According to the prime minister of the conflict-ravaged Syria, as many as seven oil tankers en route to Syria have been intercepted in what he called "terrorist attacks." Two of the oil tankers have been delayed for more than a month in the Red Sea before loading, Reuters reported, citing state media which carried Arnous' words.
The tanker delays have exacerbated fuel shortages in Syria, which will be looking to import more crude to meet its fuel demand, the prime minister said.
Maritime security company Dryad Global said on Sunday that "Syrian Prime Minister says two tankers heading from #Iran to #Syria were "targeted" in Red Sea."
Quote-tweeting this, TankerTrackers.com said that "They both made it just fine to Syria even though they took a lengthy pit-stop at the Iranian purported "spy ship", SAVIZ. One of them has delivered a million barrels of Iranian oil to the Baniyas refinery while the other one carrying equal amount, is keeping 30,905 m distance."
Western sanctions on Syria and the U.S. sanctions on Iran's oil exports have made Iranian shipments to Syria more difficult in recent years. Syria, which has become increasingly dependent on imports of crude after the conflict in the country started in 2011, has relied on imports from Iran to cover its needs.
"We have become dependent on imported oil and we have used up foreign currency in large amounts to pay for petroleum products," Reuters quoted Arnous as saying in Parliament.

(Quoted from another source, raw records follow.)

Y2H4S (R-3m) by ML-r2SCAN+rVV10 -> hole mass (in the ab plane) 0.113 m_e
Cs3Rb(SeO3)2 (P-3m1) by ML-r²SCAN -> hole mass (in the ab plane) 9.7 m_e
TiMoF6 (R-3) by ML-r2SCAN+U -> hole mass (in the ab plane) 10.3 m_e
CsSb(PO4)2 (R-3) by ML-r²SCAN -> hole mass (in the ab plane) 5.7 m_e
Na2AgAuCl6 (I4/mmm) by ML-r2SCAN+rVV10 -> hole mass (in the ab plane) 0.57 m_e
Ga2PbCeO6 (R-3) by ML-r²SCAN -> hole mass (in the ab plane) 2.28 m_e
CsAgGe2Cl6 (R3) by ML-r2SCAN+rVV10 -> hole mass (in the ab plane) 0.88 m_e
Cs2(N3)I (P4/mbm) by ML-r2SCAN+rVV10 -> hole mass (in the ab plane) 2.37 m_e
La2WO5(O2) (P3) by ML-r²SCAN -> hole mass (in the ab plane) 7.4 m_e
Cs2GdLuSe4 (P-3m1) by ML-r2SCAN+rVV10 -> hole mass (in the ab plane) 0.65 m_e
Mg3Cu4Si4Se13 (I-42m) by ML-r²SCAN -> hole mass (in the ab plane) 1.60 m_e
Ca2Y3P3O14 (R-3m) by ML-r²SCAN -> hole mass (in the ab plane) 3.02 m_e
CaSrTi2O6 (P4/mmm) by ML-r²SCAN -> hole mass (in the ab plane) 1.89 m_e
KLiTcF6 (P-31c) by ML-r²SCAN -> hole mass (in the ab plane) 38 m_e
Cs2Ca(SeO4)2 (R-3m) by ML-r²SCAN -> hole mass (in the ab plane) 8.1 m_e
CsNaRuF6 (P312) by ML-r²SCAN -> hole mass (in the ab plane) 36 m_e
NaBiMnBr6 (P312) by ML-r2SCAN+rVV10 -> hole mass (in the ab plane) 3.8 m_e
KH3Cl4 (R-3c) by ML-r²SCAN -> hole mass (in the ab plane) 5.7 m_e
RaV2O6 (P-31m) by ML-r²SCAN -> hole mass (in the ab plane) 1.07 m_e
LiVO3 (P4/mbm) by ML-r²SCAN -> hole mass (in the ab plane) 3.6 m_e
ZnGa2GeN4 (I-42m) by ML-r²SCAN -> hole mass (in the ab plane) 0.94 m_e
FrCsNa4Ag6As4 (R-3m) by ML-r2SCAN+rVV10 -> hole mass (in the ab plane) 0.46 m_e
CsInSe2 (I4/mcm) by ML-r2SCAN+rVV10 -> hole mass (in the ab plane) 1.26 m_e
Ba3EuIrO6 (R-3c) by ML-r²SCAN -> hole mass (in the ab plane) 10.0 m_e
Furthermore, BaSiS3 exhibits an ML-estimated thermal conductivity of 0.80 W/(m K).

# Estimates from a network trained on simulations for materials that may not exist

Formula  Space group  System  Theory  Median heat-carrier speed [km/s]
H2ITb  R-3m  at 300 K  ML-r²SCAN+rVV10  1.93
ZnSn4Pb3O12  R-3  at 300 K  ML-DFT (r2SCAN)  2.06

Estimates, from a fitted model

For each compound: ML-estimated highest phonon frequency [cm-1]; ML-estimated thermal conductivity [W/(m K)]
O4 Pb1 V1: 903, 2.4
P0.6N0.4: 892, 32
O4 Ti1 Tm1: 796, 2.3
monoclinic Cs1 P1 S2 (P2_1/c): 539, 1.1
LaO3: 949, 2.5
Fe5 Li3 O21 P3 Y3: 1060, 3.7
Ni11 O24 V4: 836, 4.6
Mg2As1.88P0.12O7: 1065, 4.7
Task: estimate the ML-DFT-r2SCAN result for Pt5As2 [C2/c].
Answer: imaginary part of the interband dielectric function at 0.5 eV 77

Task: estimate the ML-DFT-r2SCAN result for TaRuCo2 [P4/mmm].
Answer: imaginary part of the interband dielectric function at 0.5 eV 53

Task: estimate the ML-r2SCAN+rVV10 result for Ca2ZnSbN [P4/mmm].
Answer: imaginary part of the interband dielectric function at 0.5 eV 2.81

Q: What does ML-DFT-r2SCAN give for CaAg2Au4Zn [P3m1]?
A: The imaginary part of the interband dielectric function at 0.5 eV is 92.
1. Sm-Rh-Ga compound Sm$_2$Rh$_{15}$Ga$_2$ (R$\bar{3}$m, #166), (0001) slab: ML-RPBE RPBE adsorption energy of H -0.6 eV
2. Ti5V3O (P63/mcm), (11-22) surface: ML-DFT-r2SCAN r²SCAN adsorption energy of F -3.0 eV
3. Hf-Ti-Sn-Bi compound HfTi$_6$SnBi$_2$ (Pm$\bar{3}$, #200), (211) slab: ML-RPBE E$_{ads}$ of CH$_3$ (RPBE) -0.2 eV
4. Sr-Mg-Ca compound SrMg$_2$Ca (Cmcm, #63), (010) slab: an ML model of the study of adsorption in HSE06 (starting from r2SCAN+rVV10's structures) ΔE$_{ads}$(CO) at the HSE06 level -1.1 eV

Most of Syria's oil is in the northeast of the country, which is under the control of a Kurdish-led Syrian Democratic Council, the political wing of opposition formation Syrian Democratic Forces, which has enjoyed U.S. support through the prolonged conflict.
According to Arnous, Syria now pumps just 20,000 bpd of oil, while around 400,000 bpd has been lost from oil fields in northeastern Syria.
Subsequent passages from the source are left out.